Two-variable dependence part 3: Covariance vs. mutual information
Compare linear and nonlinear statistical dependence measures
About this three-part series
I wrote this post series because many people are confused about how covariance and mutual information are related to each other, and when to use which one. It’s an understandable confusion: both covariance and mutual information measure the relationship between two variables. But they really are different, and have different assumptions, provide different insights, and are used in different applications.
In Part 1 you learned about covariance, which is the most commonly used measure of linear dependencies.
In Part 2 you learned about mutual information, which is the most commonly used measure of nonlinear dependencies.
And now in this grand finale, you’ll see a direct comparison between covariance and mutual information in simulated and in real data.
Follow along using the online code
Only the essential code snippets are shown in this post; the full code file to reproduce, extend, and adapt the analyses are in the code file on my GitHub. It’s one Python notebook file for the entire post series, so you’ll need to scroll down towards close to the bottom of the notebook file to get to the code for this post.
Detailed video walk-throughs
As in the previous post, there are detailed video walk-throughs of the demo code, in which I provide deeper insights into mutual information. The videos are at the bottom of this post, and are available to paid subscribers.
Demo 1: Covariance and mutual information in simulated data
I’d like to start with simulated data. The advantage is that we can control the nature and size of the true effect in the data, as well as the amount of noise, in ways that are impossible to do in real data.
The goal of this demo is to compare covariance and mutual information in datasets with known linear interactions.
=======
→ Problem description
According to the post on covariance and mutual information, where on the page can the detailed video walk-throughs be found?

→ Extracted material
=======
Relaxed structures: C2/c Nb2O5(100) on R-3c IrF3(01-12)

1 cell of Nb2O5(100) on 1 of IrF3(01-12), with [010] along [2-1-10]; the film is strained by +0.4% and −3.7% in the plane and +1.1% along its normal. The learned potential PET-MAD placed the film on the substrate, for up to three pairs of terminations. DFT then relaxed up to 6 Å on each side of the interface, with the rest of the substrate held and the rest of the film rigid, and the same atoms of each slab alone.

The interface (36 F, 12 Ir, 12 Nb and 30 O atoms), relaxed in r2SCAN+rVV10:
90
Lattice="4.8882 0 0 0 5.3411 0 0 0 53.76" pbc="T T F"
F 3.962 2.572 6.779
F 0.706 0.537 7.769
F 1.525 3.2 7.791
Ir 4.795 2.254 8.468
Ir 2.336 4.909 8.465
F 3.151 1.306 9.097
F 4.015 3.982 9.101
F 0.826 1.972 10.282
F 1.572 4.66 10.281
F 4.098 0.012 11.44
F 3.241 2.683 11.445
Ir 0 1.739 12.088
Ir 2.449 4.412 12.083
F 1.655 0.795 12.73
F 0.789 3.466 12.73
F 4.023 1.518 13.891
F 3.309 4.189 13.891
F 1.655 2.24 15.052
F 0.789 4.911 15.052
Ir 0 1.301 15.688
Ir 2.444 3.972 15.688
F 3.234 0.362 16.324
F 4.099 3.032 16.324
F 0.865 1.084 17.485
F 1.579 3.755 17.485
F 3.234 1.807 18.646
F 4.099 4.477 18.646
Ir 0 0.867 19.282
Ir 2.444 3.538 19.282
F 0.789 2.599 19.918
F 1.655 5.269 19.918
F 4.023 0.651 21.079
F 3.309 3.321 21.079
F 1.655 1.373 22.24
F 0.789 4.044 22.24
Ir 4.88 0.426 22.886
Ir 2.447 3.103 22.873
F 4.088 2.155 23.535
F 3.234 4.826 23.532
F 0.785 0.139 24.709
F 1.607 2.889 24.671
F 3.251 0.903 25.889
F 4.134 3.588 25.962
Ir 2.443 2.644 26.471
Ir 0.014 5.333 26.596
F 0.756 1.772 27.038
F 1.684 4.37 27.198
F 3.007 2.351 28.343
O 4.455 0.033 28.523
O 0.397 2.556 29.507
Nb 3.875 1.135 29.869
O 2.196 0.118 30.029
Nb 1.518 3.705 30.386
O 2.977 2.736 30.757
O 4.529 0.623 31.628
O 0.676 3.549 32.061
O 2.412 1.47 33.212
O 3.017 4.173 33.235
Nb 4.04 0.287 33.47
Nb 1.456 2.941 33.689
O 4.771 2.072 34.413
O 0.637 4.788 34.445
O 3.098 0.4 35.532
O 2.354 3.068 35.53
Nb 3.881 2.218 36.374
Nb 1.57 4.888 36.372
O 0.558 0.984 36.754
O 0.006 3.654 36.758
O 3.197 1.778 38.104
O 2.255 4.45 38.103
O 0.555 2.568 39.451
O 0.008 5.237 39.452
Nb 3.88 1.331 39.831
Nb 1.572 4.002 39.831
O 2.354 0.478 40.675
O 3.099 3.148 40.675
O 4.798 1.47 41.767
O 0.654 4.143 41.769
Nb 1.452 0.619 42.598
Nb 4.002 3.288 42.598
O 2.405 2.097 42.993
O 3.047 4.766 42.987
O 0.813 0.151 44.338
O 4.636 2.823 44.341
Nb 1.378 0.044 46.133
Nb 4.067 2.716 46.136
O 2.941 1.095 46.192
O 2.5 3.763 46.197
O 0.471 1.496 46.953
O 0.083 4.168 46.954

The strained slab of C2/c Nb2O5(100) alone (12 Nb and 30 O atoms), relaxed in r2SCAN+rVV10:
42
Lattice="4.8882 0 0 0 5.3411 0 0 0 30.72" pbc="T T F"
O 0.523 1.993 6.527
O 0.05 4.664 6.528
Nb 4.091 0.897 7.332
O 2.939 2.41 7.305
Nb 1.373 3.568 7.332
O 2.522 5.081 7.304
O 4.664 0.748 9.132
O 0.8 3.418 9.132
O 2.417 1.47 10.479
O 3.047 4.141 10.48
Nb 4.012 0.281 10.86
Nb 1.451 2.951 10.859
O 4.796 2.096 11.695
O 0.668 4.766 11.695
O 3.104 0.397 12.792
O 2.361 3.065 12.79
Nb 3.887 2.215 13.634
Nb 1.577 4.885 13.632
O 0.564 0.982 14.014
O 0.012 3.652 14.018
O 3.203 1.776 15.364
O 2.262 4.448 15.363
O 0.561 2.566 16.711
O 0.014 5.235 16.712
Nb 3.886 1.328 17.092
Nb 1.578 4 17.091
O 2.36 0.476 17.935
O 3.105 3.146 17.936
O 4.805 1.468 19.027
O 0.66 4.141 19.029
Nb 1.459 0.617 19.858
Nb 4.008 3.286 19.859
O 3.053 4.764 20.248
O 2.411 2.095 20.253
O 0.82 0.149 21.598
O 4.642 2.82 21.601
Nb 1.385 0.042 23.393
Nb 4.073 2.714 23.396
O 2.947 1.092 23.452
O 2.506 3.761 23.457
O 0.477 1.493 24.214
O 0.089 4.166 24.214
=======
→ Finished exercise
They are at the bottom of the post.